Here’s the deal: we’ve launched Private Marketplaces for our best in-class audio advertising platform on mobile, allowing access for :15 and :30 second audio spots. This makes Spotify the first publisher to enable Deal ID/PMP access across audio inventory in a true, real-time bidding environment. Buyers will also have the opportunity to access Spotify’s authenticated first party demographic data and unique playlist data.
This is available globally across Spotify’s 59 markets. Buyers can target audiences by age, gender, genres and playlists – all in real time.
Today’s release rounds out one of the most diverse programmatic offerings in market, now expanding across display, video and audio, with industry-leading viewability topping 95%. We’re now one step closer to our goal of making all of our innovative ad experiences available programmatically. To learn more about Audio PMPs, email email@example.com.
If you don’t know about “real time bidding” read this post I wrote in 2012, nothing has changed for the better from an artist’s point of view (“A New Meaning for Real Time Bidding: An artist’s guide to how the brands and ad agencies profit from advertising supported piracy“) It looks something like this:
Previously, [Spotify] sold audio ads through audio-only ad exchanges at a fixed price, and completed transactions through manual insertion orders.
The company has already inked mobile audio spending deals, and is in talks with major media agency networks, said Les Hollander, global head of audio monetization at Spotify. One of those networks is Omnicom Media Group, according to people familiar with the matter. OMG and Spotify declined to comment on the nature of the relationship.
“We didn’t have the real-time optimization last year,” said Jana Jakovljevic, head of programmatic at Spotify and former Rubicon staffer. “We were waiting for a programmatic standard for audio.” That came in January when the IAB released its “Programmatic and Open-RTB Protocol 2.4,” she said. “It gives the buyers more control in terms of optimization,” she said.
The goal is to get its mobile audio inventory included in more programmatic buys with “video, display and audio all together” and to tap into the fast growth of mobile programmatic ad spending, he said. “Programmatic channels, and money set aside for new concepts and investments — ultimately that’s where the money will come from.”
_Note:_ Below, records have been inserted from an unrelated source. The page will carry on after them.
{"compound": "CuCo4AlSe8", "space_group": "F-43m", "system": "As substituting for Se (next to 3 Co and 1 Cu), 12.5% As", "method": "mBJ", "remark": "doubtful", "total spin moment per cell [μB]": 0.396, "largest atomic spin magnetic moment [μB]": 0.089}
{"compound": "Sr₂GaVO₆", "space_group": "Fm-3m", "system": "chlorine substituting for oxygen, 1-in-24 replacement", "method": "r2SCAN", "total spin moment per cell [μB]": 1, "largest atomic spin magnetic moment [μB]": 0.762}
{"compound": "In₃Ga₂Al₃N₈", "space_group": "Pm", "system": "carbon substituting for nitrogen (site 5 of 8), 12.5% C-doped", "method": "LDA", "remark": "doubtful", "total spin moment per cell [μB]": 0.143, "largest atomic spin magnetic moment [μB]": 0.070}
{"compound": "GaAlO3", "space_group": "R32", "system": "Hg substituting for Al, 1 in 8", "method": "WC", "total spin moment per cell [μB]": 1, "largest atomic spin magnetic moment [μB]": 0.181}
{"compound": "triclinic Mg₂B₂O₅", "system": "gallium substituting for magnesium (site 2 of 2), 12.5% Ga-doped", "method": "r2SCAN", "total spin moment per cell [μB]": 1, "largest atomic spin magnetic moment [μB]": 0.470}
{"compound": "SrCu₂O₂", "space_group": "I4₁/amd", "system": "cobalt substituting for copper, 25% Co-doped", "method": "PBE", "total spin moment per cell [μB]": 2, "largest atomic spin magnetic moment [μB]": 1.750}
{"compound": "SnS2", "space_group": "I41/amd", "system": "P substituting for S, 1 in 16", "method": "LDA", "remark": "doubtful", "total spin moment per cell [μB]": 0.323, "largest atomic spin magnetic moment [μB]": 0.141}
{"compound": "Mg3Zn3S5Se", "space_group": "P3m1", "system": "Ga substituting for Zn (site 1 of 3), 1 in 12", "method": "PBEsol0", "remark": "doubtful", "total spin moment per cell [μB]": 0.500, "largest atomic spin magnetic moment [μB]": 0.122}
{"compound": "GaAlN2", "space_group": "P3m1", "system": "neutral N vacancy (next to 1 Al and 3 Ga), 36-atom cell", "method": "LDA", "remark": "doubtful", "total spin moment per cell [μB]": 0.000, "largest atomic spin magnetic moment [μB]": 0.000}
{"compound": "Sc₂InAl₂N₅", "space_group": "R3m", "system": "neutral aluminum vacancy (site 1 of 2), calculated in a cell of 40 atoms", "method": "r2SCAN", "remark": "doubtful: the moment doesn't fit the electron count, so bands are partly filled on this k-mesh", "total spin moment per cell [μB]": 2.75, "largest atomic spin magnetic moment [μB]": 0.282}
{"compound": "LaYNb₂O₈", "space_group": "C2", "system": "neutral niobium vacancy (site 2 of 2), calculated in a cell of 24 atoms", "method": "PBEsol", "total spin moment per cell [μB]": 5, "largest atomic spin magnetic moment [μB]": 0.846}
{"compound": "AlGaB4N6", "space_group": "Pm", "system": "Si substituting for B (site 1 of 4), 1 in 8", "method": "LDA", "remark": "doubtful", "total spin moment per cell [μB]": 0.362, "largest atomic spin magnetic moment [μB]": 0.028}
{"compound": "Cu₂PtWO₆", "space_group": "R-3", "system": "neutral copper vacancy, calculated in a cell of 40 atoms", "method": "PBEsol", "remark": "doubtful", "total spin moment per cell [μB]": 1}
{"compound": "cubic Y₂O₃", "space_group": "Ia-3", "system": "magnesium substituting for yttrium (site 2 of 2), 1-in-16 replacement", "method": "r2SCAN", "total spin moment per cell [μB]": 0.997, "largest atomic spin magnetic moment [μB]": 0.066}
{"compound": "InGa₃Se₃S", "space_group": "P3m1", "system": "chlorine substituting for selenium (site 3 of 3), 8.33% Cl-doped", "method": "LDA", "remark": "doubtful", "total spin moment per cell [μB]": 0.435, "largest atomic spin magnetic moment [μB]": 0.063}
{"compound": "Al₄P₂AsSb", "space_group": "Pm", "system": "selenium substituting for arsenic, 1-in-4 replacement", "method": "PBE", "remark": "doubtful", "total spin moment per cell [μB]": 0.165, "largest atomic spin magnetic moment [μB]": 0.018}
{"compound": "La₃GdPt₄Bi₄", "space_group": "P-43m", "system": "gallium substituting for platinum, 1-in-8 replacement", "method": "PBE", "remark": "doubtful", "total spin moment per cell [μB]": 13.95, "largest atomic spin magnetic moment [μB]": 6.928}
{"compound": "α-Cr₂O₃", "system": "neutral interstitial hydrogen atom, calculated in a cell of 40 atoms", "method": "r²SCAN+rVV10", "total spin moment per cell [μB]": 1, "largest atomic spin magnetic moment [μB]": 3.267}
{"compound": "GaAl4P2Sb3", "space_group": "Cm", "system": "Te substituting for P (site 1 of 2), 1 in 6", "method": "PBE+D3", "remark": "doubtful", "total spin moment per cell [μB]": 0.000, "largest atomic spin magnetic moment [μB]": 0.000}
{"compound": "YScGa₄N₆", "space_group": "Cm", "system": "zinc substituting for gallium (site 2 of 2), 25% Zn-doped", "method": "WC", "total spin moment per cell [μB]": 0.964, "largest atomic spin magnetic moment [μB]": 0.108}
{"compound": "GeSiN₂O", "space_group": "P2₁", "system": "sulfur substituting for nitrogen (next to 1 Ge and 2 Si), 12.5% S-doped", "method": "PBE", "total spin moment per cell [μB]": 1, "largest atomic spin magnetic moment [μB]": 0.647}
{"compound": "β-GaS", "space_group": "P63/mmc", "system": "neutral S-on-Ga antisite, 32-atom cell", "method": "r²SCAN+rVV10", "total spin moment per cell [μB]": 1, "largest atomic spin magnetic moment [μB]": 0.333}
{"compound": "ZrS₂", "system": "neutral sulfur vacancy in a sheet, in-plane strain ε_xx = ε_yy = -0.75%, 36 atoms per cell", "method": "PBEsol", "remark": "doubtful", "total spin moment per cell [μB]": 0.474, "largest atomic spin magnetic moment [μB]": 0.022}
{"compound": "LaAlO₃", "space_group": "Imma", "system": "zinc substituting for aluminum, 1-in-8 replacement", "method": "PBE+D3(BJ)", "remark": "doubtful: a missing or small moment may come from starting with too little spin, or none", "total spin moment per cell [μB]": 0.000, "largest atomic spin magnetic moment [μB]": 0.000}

What this comes down to is that you are driving fans to Spotify, Spotify is capturing their identifiable information, scraping that into data categories through pattern recognition and other data mining techniques and then profiling your fansto be resold to brands. It’s hard to believe that Google is not involved with this deal somehow. (Don’t forget that Kara Swisher reported in Re/Code that then Google head of business development joined the Spotify board.)
How much do you think Spotify makes from selling your fan’s information out the back door? According to Ad Age it’s about $10 million:
Spotify has 100 million global monthly active users, according to the company. Among them, 70 million are free, ad-supported users, and 71% of total streams are mobile, said Mr. Hollander. In the U.S., Spotify has close to 50 million monthly active users, of which 75% are free, ad-supported users.
This year, mobile programmatic spending will reach $15.45 billion in the U.S. alone, and next year, mobile video programmatic spending will exceed its desktop counterpart, according to eMarketer.
The audio programmatic opportunity for Spotify is global, said Mr. Hollander. “I wouldn’t make the assumption the U.S. is leading the way here,” he said.
This year, global programmatic ad revenue from display and video ads will near $20 billion, according to IPG’s Magna Global ad spending forecast. Spotify is hoping to capture at least $10 million of that revenue through its programmatic audio, video and display ad sales, Mr. Hollander said.
How much do you think Spotify wants to give up freemium?